The bridge is the old pyramid style. That is,the wings have pyramids sculpted on them. You can see them in the picture of the top.A style used many years ago. I like small bridges as weight is the enemy of tone in bridges.
The customer wanted mother of pearl around the sound hole,and my little pearl inlay at the bottom of the body. The fingerboard is bound in celluloid,with a heart shaped end that overhangs the sound hole.
I like to make steel string guitars evocative of the 30's or 40's. The shape of the peg head is from this era. It also is bound in celluloid in a miniature version of the fingerboard bindings. Celluloid was used on the fingerboard since it is handled there. Lacquered curly maple would soon get worn through the finish and start looking gray and dirty along the top edge.

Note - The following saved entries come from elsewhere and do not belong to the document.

Simulation summary

With r²SCAN, we obtain for Y2Cr2O7 in Fd-3m a cell volume per atom of 11 Å³/atom.

Calculations on monoclinic cadmium aluminum selenide in Pc with HSEsol yield a cell volume per atom of 25 Å³/atom. In the lab, CdAl2Se4 (I-4) shows a volume of 25.20 Å³/atom (diffraction).

With r²SCAN, we obtain for rhombohedral AlGe2TaO6 in R3 a cell volume per atom of 15 Å³/atom.

Calculations on hexagonal zirconium telluride Zr2Te in P6_3/mmc with r²SCAN yield a cell volume per atom of 25 Å³/atom.

With r²SCAN, we obtain for tetragonal lanthanum platinum silicide La3Pt2Si6 in P-4m2 a cell volume per atom of 20 Å³/atom.

Calculations on rhombohedral Ti-Be compound Ti2Be17 in R-3m with r²SCAN yield a cell volume per atom of 9 Å³/atom.

With r²SCAN, we obtain for K2B2S3O13 in R32 a cell volume per atom of 14 Å³/atom.

With PBE, we obtain for orthorhombic lithium barium vanadium sulfide LiBaVS4 in I222 a cell volume per atom of 26 Å³/atom.

With r²SCAN, we obtain for Co4B3P in P21/m a cell volume per atom of 9 Å³/atom.

With r²SCAN, we obtain for cubic scandium nickel antimonide ScNi2Sb in Fm-3m a cell volume per atom of 15 Å³/atom.

With r²SCAN, we obtain for monoclinic sodium nickel cobalt oxide Na3Ni2CoO6 in C2/m a cell volume per atom of 10 Å³/atom.

Calculations on RuSbS in P21/c with PBE yield a cell volume per atom of 19 Å³/atom.

With r²SCAN+U, we obtain for SrV2Cl6 in P-31m a cell volume per atom of 25 Å³/atom.

With r²SCAN+U, we obtain for Cr2F5 in C2/c a cell volume per atom of 13 Å³/atom. When it is measured, the volume is 12.85 Å³/atom (diffraction).

With r²SCAN+rVV10, we obtain for Tl5ScO4 in P21/m a cell volume per atom of 20 Å³/atom.

With r²SCAN, we obtain for Ta4MnB5 in Cmcm a cell volume per atom of 11 Å³/atom.

With PBE, we obtain for GdMg7 in Im-3m a cell volume per atom of 25 Å³/atom.

Calculations on TiVBr2Cl2 in P2/c with r²SCAN+rVV10 yield a cell volume per atom of 23 Å³/atom.

Calculations on monoclinic silver iron chromium fluoride AgFeCrF7 in Cc with r²SCAN+rVV10 yield a cell volume per atom of 12 Å³/atom.

Calculations on Rh3Ge in Pm-3m with r²SCAN yield a cell volume per atom of 14 Å³/atom.

Calculations on CaEu(CO3)2 in Pmn21 with r²SCAN yield a cell volume per atom of 12 Å³/atom.

With r²SCAN+rVV10, we obtain for monoclinic cesium chromium sulfide Cs2Cr3S4 in Cm a cell volume per atom of 26 Å³/atom.

With r²SCAN+U, we obtain for FeTcF6 in P-1 a cell volume per atom of 13 Å³/atom.

With PBE, we obtain for CsTlI4 in I-4 a cell volume per atom of 55 Å³/atom.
Simulation summary

| crystal | symmetry | system | theory | result |
|---|---|---|---|---|
| Na8SbSe7 | Cm | two widely spaced dopants | GGA-PBEsol | interaction energy of the pair (negative for attraction) -0.473 eV |
| Ga2In5P5As2 | Cm | zinc-on-gallium substitution (next to 4 P), 1 of 6 replaced | r²SCAN | lattice constant a 7.138 Å; lattice constant b 4.119 Å; lattice constant c 23.78 Å; mean distance from the doped site to its 4 nearest neighbours 2.456 Å; change in volume per atom -0.197 % |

AM05 predicts that TaHfSi2P2 in P4mm (on the lattice of TaNbSi2P2) has a calculated band gap of 0.00 eV.
r²SCAN predicts that Mg2CdZn2Te5 in R3m has a calculated band gap of 1.70 eV.
r²SCAN+D4 gives BSe in R-3m (-0.8% biaxial strain in the (0001) plane) (remark: doubtful: the cell may not be fully relaxed) a calculated smallest direct gap of 3.379 eV.
RS-DDH predicts that Ba2CuO2F in R-3m has a calculated band gap of 4.86 eV.
rev-vdW-DF2 predicts that Ru3CdSiGe in I4/mmm (on the lattice of Ru3ZnSiGe) has a density of states within about 0.4 eV of the Fermi level of 0.540 states/eV per atom.
HLE16 predicts that Cs6H4IBr in C2/m has a mean electronic relative permittivity of 2.368 and a long-wavelength refractive index (mean over directions) of 1.539.
r²SCAN+D3(BJ) gives POBr in P4/nmm a hole mass (harmonic mean over directions) of 0.549 m_e.
AM05 predicts that InGa6P7 in Imm2 has a hole mass (harmonic mean over directions) of 0.252 m_e.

Calculations on TlInBi2F8 in Cm (-0.5% uniaxial strain along [100]) with HSE06@PBE yield a calculated Eg^dir of 4.528 eV.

The frets go over the bindings,clear to the edge of the fingerboard. I can't play guitars whose frets stop inside the bindings,without the first string slipping past the edge of the fret. Les Paul made Gibson make his fingerboards this way,too. I have a beautiful Black Beauty Les Paul 1954 Historic Reissue that I can't play unless I remove the frets and make them go clear to the edge of the fingerboard. I don't see why Gibson makes them that way.
The finish is as thin as possible,sprayed over a well sanded layer of thinned out epoxy thinner.
The sound of this guitar is very powerful,with booming bass and sparkling trebles that ring harmonics from other strings. Very live sounding as if in a large auditorium with those ringing harmonics.